In addition to optimizing the search process itself, it is helpful to consider the nature of the documents being searched and the precision requirements of the user.

Searching the web covers a broad range of document types, from blog posts to storefronts to lists of URLs. Using single search method for such a diverse document set may make it difficult to narrow down the list of documents containing actual information, as opposed to pointers to other information or even random unrelated bits. If the user is interested in finding reviews on a particular product the results are filled with places to buy the product. Due to the popularity of online purchasing these "documents" are likely to be ranked ahead of individual comments on the product itself.

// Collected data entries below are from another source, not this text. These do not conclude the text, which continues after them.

Approximate values from a learned model for materials that may not exist.

[an ML model of the study of adsorption in HSE06 (starting from r2SCAN+rVV10's structures)] Cr [P63/mmc], (0001)-oriented surface: adsorption energy of O by HSE06 = -1.92 eV
[ML-RPBE] Zr2Ir3Mg [P63/mmc], (10-12)-oriented surface: adsorption energy of CO by RPBE = -2.11 eV
[an ML model of the study of adsorption in HSE06+D4 (starting from r2SCAN's structures)] BeScAlO4 [Pnma], (230)-oriented surface: adsorption energy of F by HSE06+D4 = 0.26 eV
[ML-BEEF-vdW, on RPBE's structures] Mg14NbSb [P-6m2], (11-22)-oriented surface: adsorption energy of COOH by BEEF-vdW = -1.60 eV
[ML-RPBE] Zr6Ni3Au8 [Ibca], (110)-oriented surface: adsorption energy of H by RPBE = -0.52 eV
[ML-RPBE] Er6Sc3Zn2Pd9 [Pm-3m], (111) surface: adsorption energy of O by RPBE = -2.28 eV
[ML-r²SCAN] Ti4Sr2ON [R-3m], (01-18)-oriented surface: adsorption energy of OOH by r2SCAN = 1.03 eV
[ML-r²SCAN] NaIrCdH6 [F-43m], (111)-oriented surface: adsorption energy of H by r2SCAN = 0.56 eV
[an ML model of the study of adsorption in HSE06 (starting from r2SCAN+rVV10's structures)] TbFe4Ti8 [I4/mmm], (100)-oriented surface: adsorption energy of O by HSE06 = -3.40 eV
[an ML model of the study of adsorption in HSE06 (starting from r2SCAN's structures)] NiFeSi [Pnma], (102) surface: adsorption energy of O by HSE06 = -0.47 eV
[ML-r²SCAN] MgSi2O5 [Cmcm], (110) surface: adsorption energy of Cl by r2SCAN = 0.78 eV
[ML-BEEF-vdW, on RPBE's structures] Ba10LaY2Ta8AlO29 [I-4m2], (100)-oriented surface: adsorption energy of CO by BEEF-vdW = -1.79 eV
[ML-RPBE] Dy3Ti5Al3Co2 [P3m1], (0001)-oriented surface: adsorption energy of O by RPBE = -2.87 eV
[an ML model of the study of adsorption in HSE06 (starting from r2SCAN+rVV10's structures)] MgSiP2 [I-42d], (110)-oriented surface: adsorption energy of CO by HSE06 = -0.50 eV
[ML-RPBE] Mg2NiAl [Fm-3m], (110)-oriented surface: adsorption energy of CH3 by RPBE = 0.80 eV
[ML-r²SCAN] Nb6ReAu [Pm-3], (201)-oriented surface: adsorption energy of O by r2SCAN = -2.69 eV
[an ML model of the study of adsorption in HSE06+D4 (starting from r2SCAN's structures)] ZnGeTe2 [Pm], (012)-oriented surface: adsorption energy of H by HSE06+D4 = 0.73 eV
[ML-r²SCAN] Ti2V5W5Cd6 [P4mm], (100)-oriented surface: adsorption energy of O by r2SCAN = -2.58 eV
[ML-RPBE] Pt2Pd5Te [Pbam], (110) surface: adsorption energy of OOH by RPBE = 3.90 eV
[an ML model of the study of adsorption in HSE06 (starting from r2SCAN's structures)] BaMg5Sc8Ga2 [Im-3m], (321)-oriented surface: adsorption energy of CO by HSE06 = -3.14 eV
[an ML model of the study of adsorption in HSE06 (starting from r2SCAN's structures)] Sr3Au3Pt2 [Cmcm], (023)-oriented surface: adsorption energy of HCOO by HSE06 = -2.75 eV
[ML-RPBE] WPt3Cu2 [P4/mmm], (110) surface: adsorption energy of OH by RPBE = -0.38 eV
[an ML model of the study of adsorption in HSE06 (starting from r2SCAN+rVV10's structures)] Er3Pt2Si3 [Cmcm], (001)-oriented surface: adsorption energy of S by HSE06 = -2.75 eV
[ML-r²SCAN] Ag3TaTe4 [P-43m], (100) surface: adsorption energy of O by r2SCAN = 1.29 eV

A search space filled with similar cohesive documents, such as the US Patent Database, is very different than the web itself. Search engine strategies used for optimizing finding anything may not be as effective as taking into account the nature of a more vertical document collection.

The requirements of the user are also important to consider. If the user is searching for a place to buy a product, then there are many mostly equivalent results (any). If they are searching, for example, the patent database then the need is to discover all possible results (all); the cost of missing results is much higher. Search engine optimizations that focus on popularity and summarization help "any" but may fail an "all" requirement.

The Theory

The question becomes how to deliver more feedback to the user to aid them in asking the right question in the first place (or more likely subsequently). Assuming the information is present in the search space and reachable via the search index the key is to provide the user with an "eye" on what the index knows. Rather than rely only on the result of applying the index to the search space (a set of documents to scan) an additional set of information could be provided on what related terms the user could try next.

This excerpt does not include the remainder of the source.